UH Manoa's Keil Receives Honorary Doctorate from Friedrich-Schiller-University in GermanyUniversity of Hawaiʻi at Mānoa
HONOLULU — University of Hawaiʻi at Mānoa Professor Klaus Keil, who is director of UH Mānoa‘s Hawaiʻi Institute of Geophysics and Planetology, was recently informed that he will be awarded an honorary doctorate degree from the College of Chemistry and Earth Sciences of the Friedrich-Schiller-University in Jena, Germany.
Keil is a native of Jena, Germany, attending elementary and high school there, and received a master‘s degree in mineralogy and geochemistry from Friedrich-Schiller-University. He holds a doctorate degree in the same subject from Johannes-Gutenberg University in Mainz, Germany.
"We are honoring Professor Keil for his life-long monumental scientific contributions to the understanding of the early history of the solar system and the origin and evolution of meteorites, asteroids and the terrestrial planets," said Friedrich-Schiller-University‘s College of Chemistry and Earth Sciences Dean G. Buchel. "Professor Keil is one of the leading cosmochemists/planetary scientists in the world, and our College and University are proud to have him as our honoree."
Keil arrived at UH Mānoa in 1990 and has been director of the Hawaiʻi Institute of Geophysics and Planetology since 1995. Before that, Keil was at the University of New Mexico for 22 years where he served as professor and later chairman of the Department of Geology as well as director of the University‘s Institute of Meteoritics. He also served as a researcher for NASA‘s Space Sciences Division at the Ames Research Center in Moffett Field, Calif.
Keil‘s expertise encompasses the areas of meteoritics, cosmochemistry, planetary science and the evolution of asteroids. The aim of his research is to understand the processes that took place in the solar nebula and the origin of solid materials in the solar nebula early in the history of the solar system. A large area of his research is aimed at understanding the evolution of crusts, mantles and cores of differentiated asteroids and the vast array of igneous processes that may have taken place on these asteroids.

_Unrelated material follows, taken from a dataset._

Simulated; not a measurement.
{"formula": "U2Np3TaN6", "space_group": "C2/m", "property": "band gap", "method": {"name": "HSE06, without phonons or spin–orbit coupling", "program": "dft", "known_error": "In our tests HSE06 left no gap in two magnets that are measured to have one of about 1 eV or more."}, "notes": ["The calculation keeps the crystal's symmetry, so it could miss a gap that needs orbitals or charges to order, or atoms to pair.", "The remaining notes are on the crystal's structure and ground state.", "A partly filled 5f shell has several states in r²SCAN, and a calculation can end in one that is up to 0.1 eV per atom above the lowest, with another gap and another ranking of the magnetic orders. In our tests, r²SCAN's volumes for metals with moments on uranium, plutonium or americium ran from 6% too small to 15% too large. In our tests against measurement, r²SCAN bound U₂N₃ too strongly, by 0.12 to 0.15 eV per atom, though it had UN's formation energy right.", "The ground state's moments on uranium and neptunium are the spins alone, without the orbital moments that spin–orbit coupling brings. The real moments on uranium and neptunium, and their order, may be quite different, and in many such metals they vanish.", "DFT can miss strong correlation in the 5f bands of uranium and neptunium, so the real states at the Fermi level may be quite different.", "r²SCAN can give a metal moments that are too large, or that the real one lacks, and can choose the wrong order."], "caution": "The crystal's structure or ground state is in some doubt; see the notes after the results.", "values": {"band_gap_eV": 0.0}, "structure": {"cell": {"a": 5.866, "b": 10.18, "c": 5.911, "beta": 109.33}, "sites": [["U", "4g", 0, 0.166, 0], ["Np", "2c", 0, 0, 0.5], ["Np", "4h", 0, 0.3321, 0.5], ["Ta", "2b", 0, 0.5, 0], ["N", "4i", 0.2585, 0, 0.2242], ["N", "8j", 0.2308, 0.3422, 0.2209]], "relaxed_in": "r²SCAN", "starting_structure": "a calculated one from the Alexandria database"}, "ground_state": {"method": "r²SCAN", "program": "dft", "energy_above_hull_meV_per_atom": 16, "band_gap_eV": 0.0, "band_gap_with_spin_orbit_eV": 0.0, "magnetic_order": "ferrimagnetic"}, "notes_on_the_results": {"notes": ["Neither spin has a gap at the Fermi level in HSE06.", "The remaining notes are on the crystal's structure and ground state.", "Spin–orbit coupling takes the ground state's density of states at the Fermi level from 0.51 to 0.76 per eV per atom. So large a change may come from a sharp peak, and is then unreliable."]}, "run_times": {"this_property": ["HSE06 single point with band energies (12 atoms, 100 k-points, bands at 10 k-points, spin-polarised): 15 min on 16 vCPUs (Intel Xeon).", "PBEsol+U single point, with its SCF unconverged (12 atoms, 3×3×3 k-mesh, spin-polarised): 65 s on 4 vCPUs (Intel Xeon).", "PBEsol+U single point, 3 runs (12 atoms, 3×3×3 k-mesh, spin-polarised): 43 s to 5.1 min each on 4 vCPUs (Intel Xeon), summing to 6.5 min.", "PBEsol+U search for the lowest filling of the orbitals (12 atoms, 3×3×3 k-mesh, spin-polarised, light settings): 4.0 min on 4 vCPUs (Intel Xeon).", "HSE06 single point with band energies, with its SCF unconverged, 4 runs (12 atoms, 100 k-points, bands at 10 k-points, spin-polarised): 4.5 to 5.5 min each on 16 vCPUs (Intel Xeon), summing to 20 min.", "Together these used 10 vCPU-hours."]}}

Keil is a member and fellow of the Meteoritical Society, American Geophysical Union, American Association for the Advancement of Science, Mineralogical Society of America, and the American Institute of Chemists. He has received numerous honors and awards for his work and research, including the Leonard Medal of the Meteoritical Society, the NASA Exceptional Scientific Achievement Award, the US National Academy of Sciences G.P. Merrill Award, and having an asteroid named for him. Asteroid 5054, a minor planet orbiting the Sun, was named Asteroid Keil by the International Astronomical Union in 1993.

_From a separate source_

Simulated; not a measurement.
{"formula": "Ba2PrRuO6", "space_group": "C2/m", "property": "band gap and magnetic moments under pressure", "method": {"name": "r²SCAN, from cells of slightly less and more volume with the shape and atoms relaxed, at 0 K", "program": "our DFT code", "known_error": "In our tests of r²SCAN on nine mostly stiff crystals without moments, the gap's dE/d ln V was on average 1.0 eV from the measured one and its dE/dP 7 meV per GPa, though a soft crystal's error per GPa can be many times that, and those tests say nothing of a magnet's slopes; none of those tests used our PAW files with 4f in the core."}, "notes": ["The remaining notes are on the crystal's structure and ground state.", "Pr is calculated as trivalent, with its 4f electrons held in the core, so their moment and levels are left out. Its PAW file is pslibrary's, regenerated with an added f projector that was set by agreement with VASP.", "Pr's filled 4f level can really lie above the anions' bands, and narrow the gap greatly.", "r²SCAN can choose the wrong magnetic order, or give one to a crystal that really has none."], "caution": "Some of these results are doubtful; see the notes after them.", "values": {"gap_slope_with_pressure_meV_per_GPa": null, "gap_slope_with_log_volume_eV": null, "least_direct_gap_slope_with_log_volume_eV": null, "log_moment_slope_with_log_volume": null, "hydrostatic_bulk_modulus_GPa": null}, "structure": {"cell": {"a": 10.431, "b": 6.018, "c": 6.075, "beta": 125.27}, "sites": [["Ba", "4i", 0.2482, 0, 0.7453], ["Pr", "2a", 0, 0, 0], ["Ru", "2d", 0, 0.5, 0.5], ["O", "4i", 0.2731, 0, 0.2229], ["O", "8j", 0.0266, 0.2706, 0.3007]], "relaxed_in": "r²SCAN", "starting_structure": "a calculated one from the Materials Project"}, "ground_state": {"method": "r²SCAN", "program": "our DFT code", "energy_above_hull_meV_per_atom": 0, "band_gap_eV": 1.1, "magnetic_order_without_4f_moments": "antiferromagnetic"}, "notes_on_the_results": {"notes": ["Under pressure the cell's shape doesn't follow smoothly, so the numbers that follow may be far off, and don't count as results. With 2% less and more volume (steps of 0.02 in ln V), and the shape and atoms relaxed, in the same magnetic order, the pressure changes by +3.00 and −2.67 GPa, which is a bulk modulus of 142 GPa. Each 1% of volume changes a by 0.45%, b by 0.37% and c by 0.23%, and the angles too. The r²SCAN gap changes by −11 meV when squeezed and by +6 meV when stretched, so dE/d ln V is 0.44 eV and dE/dP is −3.1 meV per GPa. The least direct gap changes by −3 meV when squeezed and by +2 meV when stretched, so its dE/d ln V is 0.12 eV and its dE/dP is −0.8 meV per GPa. The integral of the spin density's size, which is 0.30 μB per atom, changes by −0.20% when squeezed and by +0.22% when stretched, so d ln m/d ln V is 0.11.", "Its elastic constants didn't settle whether the structure is mechanically stable, and these results are for it with its symmetry kept.", "The remaining notes are on the crystal's structure and ground state.", "Without a U, the gap in r²SCAN of a compound with moments on an open d shell can be several times too narrow.", "The ground state leaves out spin–orbit coupling, which is strong on Ru, and can change or remove the moments, and with them the order and any gap."]}, "run_times": {"this_property": ["Our DFT code, r²SCAN relaxation in a fixed cell, 11 runs (20 atoms, 108 k-points, spin-polarised): from 35 s (4 steps) to 84 s (10 steps) on 16 vCPUs (AMD EPYC), summing to 9.0 min.", "Our DFT code, r²SCAN single point with band energies, 3 runs (20 atoms, 108 k-points, bands at 37 k-points, spin-polarised): 21 to 25 s each on 16 vCPUs (AMD EPYC), summing to 69 s.", "Together these used 2.7 vCPU-hours."]}}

The Ministry of Education of the German Federal Republic has declared 2002 as the "Year of Geosciences." As part of the celebration, there will be many symposia, exhibitions, and public and professional talks in the geosciences presented at many German universities. Keil will receive his honorary doctorate degree from Friedrich-Schiller-University at a special ceremony in December, marking the culmination of the "Year of Geosciences" in Jena.